The listing that follows should be duplicated character for character.
----- INFORMATION SHOWN
First-principles data

| Formula | Symmetry | Case | measured | Functional | Result |
|---|---|---|---|---|---|
| cubic AuGaSn | F-43m | with the lattice vectors of NiGaSn | - | r2SCAN+rVV10 | calculated electronic band gap 0.00 eV |
| orthorhombic Ru2CuAl3 | Cmmm | - | - | optB88-vdW | formation energy from the elements -0.60 eV atom⁻¹ |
----------
- [OUTPUT BELOW]:
First-principles data

| Formula | Symmetry | Case | measured | Functional | Result |
|---|---|---|---|---|---|
| cubic AuGaSn | F-43m | with the lattice vectors of NiGaSn | - | r2SCAN+rVV10 | calculated electronic band gap 0.00 eV |
| orthorhombic Ru2CuAl3 | Cmmm | - | - | optB88-vdW | formation energy from the elements -0.60 eV atom⁻¹ |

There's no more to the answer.